Exhibit 23.7
September 21, 2007
Board of Directors
Oak Hill Financial, Inc.
14621 State Road 93
Jackson, Ohio 45640
Oak Hill Financial, Inc.
14621 State Road 93
Jackson, Ohio 45640
Re: Registration Statement on Form S-4 of WesBanco, Inc.
Ladies and Gentlemen:
Reference is made to our opinion letter, dated July 19, 2007, with respect to the fairness, from a financial point of view, to the holders of the common stock of Oak Hill Financial, Inc. (“Oak Hill”) of the right to receive the per share consideration to be paid by WesBanco, Inc. (“WesBanco”) in connection with the merger of Oak Hill with and into WesBanco pursuant to an Agreement and Plan of Merger between Oak Hill, Oak Hill Banks, WesBanco and WesBanco Bank, Inc.
The foregoing opinion letter was provided for the information and assistance of the Board of Directors of Oak Hill in connection with its consideration of the transaction contemplated therein and is not to be used, circulated, quoted or otherwise referred to for any other purpose, nor is it to be filed with, included in or referred to in whole or in part in any registration statement, proxy statement or any other document, except in accordance with our prior written consent.

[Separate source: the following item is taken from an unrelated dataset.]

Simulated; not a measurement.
{"material": "amorphous La₀.₈Be₀.₂O₁.₄ on 4H-SiC", "family": "amorphous insulators on GaN and silicon carbide", "design": {"channel": "4H-SiC", "host": "La", "guest": "Be", "share": 0.2, "nitrogen": 0}, "what": "band alignment of amorphous La₀.₈Be₀.₂O₁.₄ on 4H-SiC(0001)", "method": "The line-up is the mean of 10 stacks in r²SCAN, and the insulator's edges are the median of 6 vibrating cells in dielectric-dependent PBE0. All were quenched with the learned potential PET-MAD. The channel's edges are HSE06's, with spin–orbit coupling. The code is our DFT code, but for the channel's lattice and spin–orbit shift and the permittivity, which are VASP's. The interfaces are abrupt, with no interlayer. A stack has a gap if r²SCAN gives it over 0.3 eV at its one k-point. The others are averaged in, and the barriers are unsound if they are the majority. The optical permittivity is from r²SCAN in VASP.", "check_against_measurements": {"summary": "Barriers for holes were compared with 18 photoemission values from three groups, mostly of simple oxides on GaN. A change of insulator within one group's values was 0.63 eV off, against 1.03 eV for predicting no change, but among the metal oxides alone it was hardly better than predicting no change. Barriers for electrons failed the same check (1.6 eV off, no better than no change), and oxynitrides, the interface's own dipole and the other properties are unchecked.", "properties": {"barrier for holes": {"bar": "missed, with an error in a change of 0.63 eV, where 0.5 was allowed and predicting no change gives 1.03", "least_change_taken_as_resolved": "0.65 eV"}}, "failed": {"barrier for electrons": "an error in a change of 1.63 eV, against a bar of 0.50 and 1.60 for predicting no change"}}, "known_limit": "Against 12 measured cases on GaN and SiC, ten of this method's conduction edges were within about 0.8 eV, as often high as low. MgO's was about 3 eV too low, and that of an oxide of Al and Ti 1.5 eV too high. So a change in the barrier for electrons between insulators was no better than predicting none.", "caveats": ["By our own rule, a cell is partly crystallised if its cations' strongest Bragg peak is over half a perfect crystal's. Glassy ones have 0.15 to 0.4 of it, and some lie between.", "The hybrid's gaps of these glasses can miss those of real films by about 2 eV either way. Silica's is 9.9 eV against a measured 8.9 (Afanas'ev and Stesmans, 2000), and MgO's barriers on GaN are 2.3 eV for holes and 0.1 for electrons, against a measured 1.2 and 2.8 (Supardan and colleagues, 2019)."], "percent_of_stacks_with_a_gap": 100.0, "channel_gap_ev": 3.137, "values": {"electron_barrier_ev": 0.311, "hole_barrier_ev": 1.788, "insulator_gap_ev": 5.236, "density_g_cm3": 5.79, "optical_permittivity": 4.056}, "standard_errors_of_sampling": {"electron_barrier_ev": 0.17, "hole_barrier_ev": 0.118, "insulator_gap_ev": 0.152, "density_g_cm3": 0.073, "optical_permittivity": 0.065}, "partly_crystallised_but_counted_with_the_rest": {"stacks": "0 of 10", "cells_of_the_glass": "0 of 6"}, "definitions": "The barrier for holes is the channel's valence edge less the insulator's, and that for electrons is the insulator's conduction edge less the channel's. By our own rule, the glass's valence edge passes over one filled level for every 20 anions, which in oxides usually puts it 0.2 to 0.7 eV under the highest, and with nitrogen can put it further. Its conduction edge passes over up to as many empty levels that are spread over fewer than ten atoms.", "run_times": ["r²SCAN and HSE06 on the channel's crystal in our DFT code (8 atoms): 8 s on 16 vCPUs (Intel Xeon).", "melt, quench and vibrations of the glass with PET-MAD, 6 runs (96 atoms): 1,559 to 2,398 s each on 4 vCPUs (AMD EPYC).", "r²SCAN relaxation of the glass in our DFT code, 6 runs (96 atoms): 263 to 1,312 s each on 16 vCPUs (Intel Xeon).", "levels of the glass in our DFT code, once with HSE06 and twice with dielectric-dependent PBE0, 6 runs (96 atoms): 370 to 572 s each on 16 vCPUs (Intel Xeon).", "melt and quench of the insulator on the channel with PET-MAD, 10 runs (276 atoms): 1,299 to 2,376 s each on 16 vCPUs (AMD EPYC).", "r²SCAN relaxation of the stack in our DFT code, 10 runs (372 atoms): 237 to 580 s each on 16 vCPUs (Intel Xeon)."]}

We understand that Oak Hill has determined to include our opinion in the above-referenced Registration Statement. Our opinion is not intended to, and may not, be relied upon by WesBanco or its stockholders.
In that regard, we hereby consent to the reference to our opinion under the captions “Summary — Opinions of Financial Advisors”, “The Merger — Background of the Merger”, “The Merger — Oak Hill’s Reasons for the Merger” and “The Merger — Opinion of Oak Hill’s Financial Advisor” in, and to the inclusion of such opinion as Annex C to, the Joint Proxy Statement/Prospectus included in the above-mentioned Registration Statement. By giving such consent we do not thereby admit that we come within the category of persons whose consent is required under Section 7 of the Securities Act of 1933, as amended, or the rules and regulations of the Securities and Exchange Commission promulgated thereunder.
Notwithstanding the foregoing, it is understood that our consent is being delivered solely in connection with the filing of the above-mentioned version of the Registration Statement and that our opinion is not to be used, circulated, quoted or otherwise referred to for any other purpose, nor is it to be filed with, included in or referred to in whole or in part in any registration statement (including any subsequent amendments to the above-mentioned Registration Statement), proxy statement or any other document, except in accordance with our prior written consent.